Exercise prompt: Of the entries below, restate word for word only the section that runs from the line with "A: The calculated Eg^dir is 3.814 eV." to the line with "Computed values", counting both ends.

The records:
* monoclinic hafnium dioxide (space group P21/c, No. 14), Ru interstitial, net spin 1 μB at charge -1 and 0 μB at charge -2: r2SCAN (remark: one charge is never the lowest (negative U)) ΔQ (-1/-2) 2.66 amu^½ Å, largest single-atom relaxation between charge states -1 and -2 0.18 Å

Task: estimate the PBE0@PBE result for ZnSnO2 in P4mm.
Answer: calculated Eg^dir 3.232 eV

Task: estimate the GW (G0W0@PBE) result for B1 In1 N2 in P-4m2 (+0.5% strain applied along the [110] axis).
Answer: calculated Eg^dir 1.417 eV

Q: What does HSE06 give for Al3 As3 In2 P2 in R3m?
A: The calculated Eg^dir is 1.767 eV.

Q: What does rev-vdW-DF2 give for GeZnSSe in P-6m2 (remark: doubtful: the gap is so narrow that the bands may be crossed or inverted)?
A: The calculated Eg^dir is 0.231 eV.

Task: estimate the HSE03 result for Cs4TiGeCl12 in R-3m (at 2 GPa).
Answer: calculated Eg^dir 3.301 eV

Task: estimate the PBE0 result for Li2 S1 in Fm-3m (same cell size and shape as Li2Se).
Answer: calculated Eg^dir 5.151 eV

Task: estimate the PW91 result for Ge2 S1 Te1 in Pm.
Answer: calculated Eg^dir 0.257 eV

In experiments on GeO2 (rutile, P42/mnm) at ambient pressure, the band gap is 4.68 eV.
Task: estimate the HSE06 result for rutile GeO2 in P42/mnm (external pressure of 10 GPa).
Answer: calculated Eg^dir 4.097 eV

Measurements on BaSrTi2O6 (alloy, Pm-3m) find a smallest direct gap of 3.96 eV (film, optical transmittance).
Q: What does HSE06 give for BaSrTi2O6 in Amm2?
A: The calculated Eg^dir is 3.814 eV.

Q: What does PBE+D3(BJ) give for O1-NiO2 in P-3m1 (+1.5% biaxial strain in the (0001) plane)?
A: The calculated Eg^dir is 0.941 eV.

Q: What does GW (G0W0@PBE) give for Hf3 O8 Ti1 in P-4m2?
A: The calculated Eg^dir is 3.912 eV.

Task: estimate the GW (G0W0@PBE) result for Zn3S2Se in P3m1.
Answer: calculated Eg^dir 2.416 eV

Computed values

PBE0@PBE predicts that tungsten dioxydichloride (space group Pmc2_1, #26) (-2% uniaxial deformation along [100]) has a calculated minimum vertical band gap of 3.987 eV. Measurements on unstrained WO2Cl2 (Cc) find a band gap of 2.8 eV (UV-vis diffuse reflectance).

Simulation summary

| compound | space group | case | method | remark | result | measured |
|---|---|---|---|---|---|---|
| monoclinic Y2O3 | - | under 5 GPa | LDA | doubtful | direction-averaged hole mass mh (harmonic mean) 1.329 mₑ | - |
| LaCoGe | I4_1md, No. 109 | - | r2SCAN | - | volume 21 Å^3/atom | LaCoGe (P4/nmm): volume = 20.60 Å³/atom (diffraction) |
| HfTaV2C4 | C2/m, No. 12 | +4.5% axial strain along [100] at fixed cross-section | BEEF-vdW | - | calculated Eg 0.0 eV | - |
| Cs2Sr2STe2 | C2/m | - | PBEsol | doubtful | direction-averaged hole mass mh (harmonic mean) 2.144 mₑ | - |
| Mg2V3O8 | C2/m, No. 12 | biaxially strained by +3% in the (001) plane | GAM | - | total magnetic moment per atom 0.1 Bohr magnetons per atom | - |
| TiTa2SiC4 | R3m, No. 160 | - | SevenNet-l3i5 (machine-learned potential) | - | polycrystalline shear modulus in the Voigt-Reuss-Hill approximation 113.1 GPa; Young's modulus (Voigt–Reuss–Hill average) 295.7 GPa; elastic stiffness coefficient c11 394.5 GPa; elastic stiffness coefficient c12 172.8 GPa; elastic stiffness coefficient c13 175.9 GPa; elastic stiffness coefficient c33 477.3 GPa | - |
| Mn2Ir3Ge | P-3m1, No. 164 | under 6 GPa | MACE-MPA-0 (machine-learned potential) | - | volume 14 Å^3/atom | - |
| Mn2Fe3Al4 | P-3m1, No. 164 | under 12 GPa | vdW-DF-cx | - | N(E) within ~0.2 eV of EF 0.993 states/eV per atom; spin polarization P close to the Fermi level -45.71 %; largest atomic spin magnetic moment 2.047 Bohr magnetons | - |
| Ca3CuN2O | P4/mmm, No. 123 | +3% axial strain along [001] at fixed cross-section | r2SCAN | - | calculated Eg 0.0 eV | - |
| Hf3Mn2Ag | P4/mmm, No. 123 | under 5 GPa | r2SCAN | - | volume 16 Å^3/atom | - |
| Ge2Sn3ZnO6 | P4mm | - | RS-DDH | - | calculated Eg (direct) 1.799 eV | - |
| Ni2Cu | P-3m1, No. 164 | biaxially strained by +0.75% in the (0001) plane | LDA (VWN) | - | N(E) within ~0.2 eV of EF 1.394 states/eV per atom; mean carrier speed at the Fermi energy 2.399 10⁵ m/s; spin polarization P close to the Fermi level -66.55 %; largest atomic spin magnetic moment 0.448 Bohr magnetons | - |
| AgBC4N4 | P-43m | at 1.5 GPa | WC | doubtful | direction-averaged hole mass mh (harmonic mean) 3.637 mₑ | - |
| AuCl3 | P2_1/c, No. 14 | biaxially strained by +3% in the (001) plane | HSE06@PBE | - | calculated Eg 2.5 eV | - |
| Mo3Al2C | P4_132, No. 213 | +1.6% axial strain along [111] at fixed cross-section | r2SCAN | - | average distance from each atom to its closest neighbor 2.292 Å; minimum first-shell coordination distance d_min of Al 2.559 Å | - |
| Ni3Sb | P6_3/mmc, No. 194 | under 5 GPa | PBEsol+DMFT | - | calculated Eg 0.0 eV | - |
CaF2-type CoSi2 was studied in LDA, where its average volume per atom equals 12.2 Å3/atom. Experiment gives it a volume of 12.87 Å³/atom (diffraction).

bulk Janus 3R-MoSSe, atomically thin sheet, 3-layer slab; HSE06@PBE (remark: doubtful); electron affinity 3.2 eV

Output of the exercise:
A: The calculated Eg^dir is 3.814 eV.

Q: What does PBE+D3(BJ) give for O1-NiO2 in P-3m1 (+1.5% biaxial strain in the (0001) plane)?
A: The calculated Eg^dir is 0.941 eV.

Q: What does GW (G0W0@PBE) give for Hf3 O8 Ti1 in P-4m2?
A: The calculated Eg^dir is 3.912 eV.

Task: estimate the GW (G0W0@PBE) result for Zn3S2Se in P3m1.
Answer: calculated Eg^dir 2.416 eV

Computed values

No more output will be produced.